At that time, the big American and British clippers trading tea between China and Europe fought merciless battles to be the first back to London with their cargo to be able to sell their tea at the best price.
Joyon and his crew are also bringing some tea back to Europe after their long Asian voyage. Not to sell, but to promote the ancient way of growing tea, which continues today, and the beneficial educational measures put in place in particular in Vietnam, where the boat had a stopover in December.

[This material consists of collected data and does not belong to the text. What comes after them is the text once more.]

According to transition-state theory on rev-vdW-DF2//r2SCAN+rVV10, the reaction GaCl(g) + NH2* → NH(GaHCl)* (insertion in a surface bond) at a surface Ga atom on otherwise H-terminated GaN(0001) (H on three top atoms in four, a neighbouring Ga bears H, 1.05 nm² cell) (remark: not checked against measurements; the surface rearranged as it relaxed) has a lg(r/s⁻¹) per free surface site, gas → TS, 1 Torr, 700 °C of -3.5, a lg(r/s⁻¹) per free surface site, gas → TS, 1 Torr, 900 °C of -2.4, a lg(r/s⁻¹) per free surface site, gas → TS, 1 Torr, 1100 °C of -1.6, a log10 k$_{ads}$→TS (k in s⁻¹) at 700 °C of -0.9, a log10 k$_{ads}$→TS (k in s⁻¹) at 900 °C of 1.5 and a log10 k$_{ads}$→TS (k in s⁻¹) at 1100 °C of 3.2.
According to r2SCAN + T-matrix and Boltzmann transport, the oxygen interstitial ($\mathrm{O_{i}}$) in ZB InP (neutral, 1e20 defects/cm³) (remark: this method missed its lab check; rough, as an atom is too loosely held to be harmonic) has an average rate of phonon scattering by defects at 0.5 THz from bond-stiffness changes alone of 0.042 ns⁻¹, an average rate of phonon scattering by defects at 1 THz from bond-stiffness changes alone of 44 ns⁻¹, an average rate of phonon scattering by defects at 1.5 THz from bond-stiffness changes alone of 24 ns⁻¹, an average rate of phonon scattering by defects at 2 THz from bond-stiffness changes alone of 44 ns⁻¹ and an average rate of phonon scattering by defects at 3 THz from bond-stiffness changes alone of 33 ns⁻¹.
At the r2SCAN level, polar orthorhombic Hf$_{0.5}$Zr$_{0.5}$O$_2$ (space group Pca2_1) with 6.25% of the cations replaced by Y and 3.12% of the anions replaced by F (stress-free, one quasi-random Hf15Zr15Y2O62F2 cell) (remark: not checked against measurements) shows a B$_H$ of 208 GPa and a shear modulus (Voigt–Reuss–Hill average) of 107 GPa.
According to r2SCAN, cubic Zr-Al compound Zr$_3$Al (space group Pm$\bar{3}$m) (r2SCAN structure) has a ρ₀λ product (constant mean free path approximation) of 14.6 ×10⁻¹⁶ Ω m².
At the rev-vdW-DF2 level, Ru(acac)2(CO)2 adsorbed on Ru(0001) precovered with 7.5 H per nm² (1.59 nm² cell, acac: acetylacetonate) shows a q$_{ads}$ (Bader) of -1.03 e, a work function change upon adsorption, ΔΦ of -1.21 eV and a maximum harmonic vibrational wavenumber of the adsorbate of 3118 cm⁻¹.
According to r2SCAN, an O atom (bonded to 3 In and 1 Zn; 3.28 Å from the defect) at interstitial H (charge +1; as a hydroxyl; nearest metals Zn at 2.5 Å, In at 2.6 Å, In at 2.6 Å, In at 2.7 Å and Ga at 2.9 Å) in a-InGaZnO$_4$ at a low density of 5.53 g/cm³ (remark: such values missed their lab check; a learned potential made the glass) has a ¹⁷O NMR quadrupolar coupling parameter C_Q of 3.66 MHz and an asymmetry parameter η of the electric field gradient tensor of 0.30.
According to HSE06, a substitutional phosphorus impurity at the oxygen site ($\mathrm{P_{O}}$) in low quartz (SiO$_2$) (net spin 1 μB at charge +2 and 2 μB at charge +1, in a metastable form at charge +1) (remark: it has rearranged away from the named sites; such energies were too low in their lab check) has a vertical emission energy for radiative capture of an electron by the defect in charge state +2 of 2.27 eV, a vertical optical ionization energy, electron to the conduction band, initial charge state +1 of 7.32 eV, a vertical photoluminescence energy for hole capture at charge +1 of 0.50 eV and a vertical hole photoionization energy of the defect in charge state +2 of 5.56 eV.
At the B2GP-PLYP-D3(BJ)//ωB97X-D3(BJ) level, gaseous GeF2Cl2 (name: dichlorodifluorogermane) (remark: not checked against measurements) shows an adiabatic ionization energy of 12.07 eV, a VEA of 0.30 eV, an EA (adiabatic) of 1.81 eV and a VDE of the anion of 3.63 eV.
At the LAK on r2SCAN geometries level, a Zn atom (with a share of the trapped electrons; neighbours O at 1.94 and 2.10 Å; nearest metal Zn at 2.40 Å; 4.4 Å from the defect) at an O vacancy holding one H (charge -1; as H on metal; the missing O was bonded to 2 In and 2 Zn; nearest metals Zn at 1.8 Å, In at 2.0 Å, In at 2.3 Å, Zn at 2.4 Å and Zn at 3.3 Å) in amorphous In-Zn oxide (In:Zn = 1:3) (remark: such values missed their lab check; a learned potential made the glass; it may ionize in a larger cell; metals trap two of the electrons, and in HSE06 such forms are almost never as stable as charge +1) shows a ⁶⁷Zn quadrupole coupling C_Q (eQV_zz/h) of 35.2 MHz and an asymmetry parameter η of the electric field gradient tensor of 0.86.
According to ωB97X-D3(BJ), the first-order saddle point along the gas-phase silylation pathway from ZnCl$_2$ + Si$_2$H$_6$ to Zn(SiH$_3$)Cl + SiH$_3$Cl (singlet path) has a bond-breaking Zn···Cl distance of 2.37 angstrom, a Mayer bond order (MBO) of the Zn–Cl bond being broken of 0.51, a breaking-bond distance r(Si–Si) of 2.66 angstrom, a Mayer bond order for the silicon–silicon bond being cleaved of 0.48, a distance between the Zn and Si atoms of the bond being made of 2.44 angstrom and a Mayer bond order of the incipient Zn···Si bond of 0.61.
According to DLPNO-CCSD(T)/CBS//B3LYP-D4 plus ωB97M-V/SMD solvation, Si-Si scission by H2O(l) (Si model cluster: Si(OH)$_3$-SiH$_3$) (1 further explicit water, in pure water, associative path) (remark: this method missed its lab check) has a Gibbs free energy of association of the separated reactants into the reactant complex at 25 °C of 13.9 kJ/mol, a ΔG of the first intermediate (adduct) vs. separated reactants at 25 °C of 71.6 kJ/mol, a Gibbs energy ΔG of the second TS (silicon–silicon bond cleavage and hydrogen transfer) relative to the separate reactants at 25 °C of 128.6 kJ/mol, a ΔG of the second intermediate vs. separated reactants (bond broken, new group bound to the center, 25 °C) of 112.9 kJ/mol, a free energy at 25 °C of the third activated complex (2 hydrogen transfers) with the separated reactants taken as zero of 121.5 kJ/mol and a ΔG(separated reactants → product complex) at 25 °C of -93.7 kJ/mol.
At the RPBE on r2SCAN+rVV10 geometries level, one silver atom on an unsupported, defect-free monolayer of 1T-TiS$_2$ (remark: not checked against measurements) shows a penetration barrier through the sheet from the landing site of 2.82 eV.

We look back at one of the remarkable stopovers in the crew’s Asian Tour – Vietnam.
During the stopover in Ho Chi Minh City, the crew of IDEC Sport took advantage of the opportunity to meet some producers of tea, spices and organic herbs grown near Saigon by the isolated communities in Northern Vietnam.
The crew was able to visit the Bao Loc tea garden, meet some producers, stroll around the tea plantations, taste the famous green tea and bring some samples of this organic, traditional product back to London with them.
Organised in a cooperative, the Hiep Thanh Co firm, which welcomed the sailing crew, works with 850 households and has developed the production of the traditional tea over 650 hectares.
Their product has been certified as an organic and fair trade product. Hiep Thanh Co also supports the philanthropic organisation, SANSE in order to encourage access for young people in the isolated regions of Vietnam to higher education.